Libya’s General Defense Committee announced that military operations against rebel forces will end 19 March at midnight local time. The committee reportedly took the decision to allow rebels to surrender under the terms of amnesty promised by Qadhafi in a radio address. He said his regime would not abandon the country.
He also said his forces would be coming to Benghazi on 18 March. The people of Benghazi should prepare tonight and “take the weapons of whoever lays them down,” he said. There will be no mercy for the rebels, he added
The Libyan General Interim Defense Committee said it will retaliate against any foreign military operations against Libya. The committee said all maritime and air navigation in the Mediterranean Sea would be exposed to danger, both short- and long-term, and all civilian and military activities will be the target of Libyan counterattacks.
UN Resolution: French Prime Minister Fillon said if the resolution was approved, France would support military action against Qadhafi within hours. The U.S. said it was preparing for action.

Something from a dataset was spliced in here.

According to LDA, CdHgS2 (Cmmm) (remark: doubtful: it includes the strain energy of another functional's geometry) has an E_mix (ref. HgS and CdS, both P42/mnm) of 5.556 meV per atom.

Earlier this week Italy announced its military bases would be available to enforce a UN Security Council resolution imposing a no-fly zone on Libya, but would not commit aircraft.
The United Arab Emirates and Qatar “may be” among those participating in a no-fly zone over Libya, said Yahya Mahmassani, the Arab League’s envoy to the United Nations, al Jazeera reported.
He said that imposing a no-fly zone over Libya would not be sufficient to stop Qadhafi’s forces.
Egypt announced it would not be involved in any military intervention in Libya.
Comment: If an airstrike can ground Libyan fighters and helicopters, then the handful of combat aircraft and helicopters the Benghazi Council can operate would rule the air and could threaten hostile supply lines. Rapid execution of a no-fly zone can make an enormous difference in the fight, even at this late date, if the rebels are left as the only force with air power.
France appears the most ready and determined to stop Qadhafi’s air force.